On Fri, May 26, 2023 at 5:40 AM Bjorn Helgaas <helgaas@xxxxxxxxxx> wrote:
>
> On Thu, May 25, 2023 at 05:14:28PM +0800, Huacai Chen wrote:
> > On Wed, May 24, 2023 at 11:21 PM Bjorn Helgaas <helgaas@xxxxxxxxxx> wrote:
> > > On Wed, May 24, 2023 at 05:36:23PM +0800, Huacai Chen wrote:
> > > > Some platforms (such as LoongArch) cannot provide enough irq numbers as
> > > > many as logical cpu numbers. So we should limit pci irq numbers when
> > > > allocate msi/msix vectors, otherwise some device drivers may fail at
> > > > initialization. This patch add a cmdline parameter "pci_irq_limit=xxxx"
> > > > to control the limit.
> > > >
> > > > The default pci msi/msix number limit is defined 32 for LoongArch and
> > > > NR_IRQS for other platforms.
> > >
> > > The IRQ experts can chime in on this, but this doesn't feel right to
> > > me. I assume arch code should set things up so only valid IRQ numbers
> > > can be allocated. This doesn't seem necessarily PCI-specific, I'd
> > > prefer to avoid an arch #ifdef here, and I'd also prefer to avoid a
> > > command-line parameter that users have to discover and supply.
> >
> > The problem we meet: LoongArch machines can have as many as 256
> > logical cpus, and the maximum of msi vectors is 192. Even on a 64-core
> > machine, 192 irqs can be easily exhausted if there are several NICs
> > (NIC usually allocates msi irqs depending on the number of online
> > cpus).
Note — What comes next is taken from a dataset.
0.1665, 0.6577], ["O", 0.1759, 0.5645, 0.7997], ["O", 0.1054, 0.4245, 0.7452], ["O", 0.4975, 0.9885, 0.9625], ["O", 0.8543, 0.6802, 0.9594], ["O", 0.3585, 0.9981, 0.6768], ["O", 0.824, 0.7007, 0.6364], ["O", 0.8491, 0.3399, 0.8005], ["O", 0.9143, 0.8443, 0.741], ["Ti", 0.1687, 0.1563, 0.947], ["Ti", 0.0998, 0.2935, 0.7177], ["Ca", 0.3628, 0.3517, 0.6725], ["O", 0.5551, 0.4277, 0.8403], ["Ti", 0.824, 0.8547, 0.6507], ["N", 0.1404, 0.1729, 0.6925], ["O", 0.5102, 0.2771, 0.6885], ["O", 0.6869, 0.2961, 0.9624], ["O", 0.5805, 0.3719, 0.9191], ["N", 0.0046, 0.0122, 0.6403], ["Ti", 0.1431, 0.6486, 0.941], ["Ca", 0.8137, 0.9743, 0.9213], ["Ca", 0.3148, 0.4785, 0.9301], ["O", 0.2442, 0.0453, 0.7363], ["O", 0.6032, 0.8138, 0.8448], ["O", 0.0102, 0.4988, 0.9603], ["O", 0.5456, 0.0482, 0.6372], ["N", 0.0934, 0.9732, 0.7866], ["N", 0.663, 0.8373, 0.9586], ["Ca", 0.984, 0.6692, 0.6623], ["O", 0.4656, 0.3871, 0.7744], ["O", 0.4787, 0.5069, 0.9608], ["Ti", 0.5493, 0.408, 0.8837], ["O", 0.9992, 0.1251, 0.8816], ["Ti", 0.9001, 0.217, 0.8738], ["Ti", 0.7219, 0.9537, 0.8174], ["Ti", 0.7877, 0.7178, 0.7137], ["O", 0.7771, 0.7117, 0.8464], ["O", 0.9997, 0.4891, 0.6402], ["O", 0.4626, 0.8076, 0.7093], ["O", 0.3619, 0.2378, 0.876]]}, "definitions": "The barrier for holes is the channel's valence edge less the insulator's, and that for electrons is the insulator's conduction edge less the channel's. By our own rule, the glass's valence edge passes over one filled level for every 20 anions, which in oxides usually puts it 0.2 to 0.7 eV under the highest, and with nitrogen can put it further. Its conduction edge passes over up to as many empty levels that are spread over fewer than ten atoms.", "run_times": ["r²SCAN and HSE06 on the channel's crystal (4 atoms): 11 s on 16 vCPUs (Intel Xeon).", "melt, quench and vibrations of the glass with PET-MAD, 6 runs (110 atoms): 2,108 to 2,234 s each on 4 vCPUs (AMD EPYC).", "r²SCAN relaxation of the glass in the DFT code, 6 runs (110 atoms): 172 to 1,082 s each on 16 vCPUs (AMD EPYC, Intel Xeon).", "levels of the glass in the DFT code, once with HSE06 and twice with dielectric-dependent PBE0, 6 runs (110 atoms): 370 to 773 s each on 16 vCPUs (AMD EPYC, Intel Xeon).", "melt and quench of the insulator on the channel with PET-MAD, 10 runs (291 atoms): 683 to 1,849 s each on 16 vCPUs (AMD EPYC, Intel Xeon).", "r²SCAN relaxation of the stack in the DFT code, 10 runs (381 atoms): 472 to 1,217 s each on 16 vCPUs (AMD EPYC, Intel Xeon)."]}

So we want to limit the msi allocation.
> >
> > This is not a LoongArch-specific problem, because I think other
> > platforms can also meet if they have many NICs. But of course,
> > LoongArch can meet it more easily because the available msi vectors
> > are very few. So, adding a cmdline parameter is somewhat reasonable.
>
> The patch contains "#ifdef CONFIG_LOONGARCH", which makes this
> solution LoongArch-specific. I'm not willing for that yet.
>
> It sounds like the LoongArch MSI limit is known at compile-time, or at
> least at boot-time, so the kernel ought to be able to figure out what
> to do without a command-line parameter.
>
> > After some investigation, I think it may be possible to modify
> > drivers/irqchip/irq-loongson-pch-msi.c and override
> > msi_domain_info::domain_alloc_irqs() to limit msi allocation. However,
> > doing that need to remove the "static" before
> > __msi_domain_alloc_irqs(), which means revert
> > 762687ceb31fc296e2e1406559e8bb5 ("genirq/msi: Make
> > __msi_domain_alloc_irqs() static"), I don't know whether that is
> > acceptable.
>
> I guess you mean msi_domain_ops::domain_alloc_irqs() (not
> msi_domain_info). If this is really a generic problem, I'm surprised
> that no other arch has needed to override .domain_alloc_irqs().
Yes, I mean msi_domain_ops::domain_alloc_irqs() here.

>
> I think you'll have better luck getting feedback if you can post the
> complete working patch. At the very least, you'll learn more about
> the problem by doing that.
Emm, I found I can do some small modification on
msi_domain_prepare_irqs(), and solve the problem by overriding
msi_domain_ops::msi_prepare(), thanks. And patches is coming soon.

Huacai
>
> Bjorn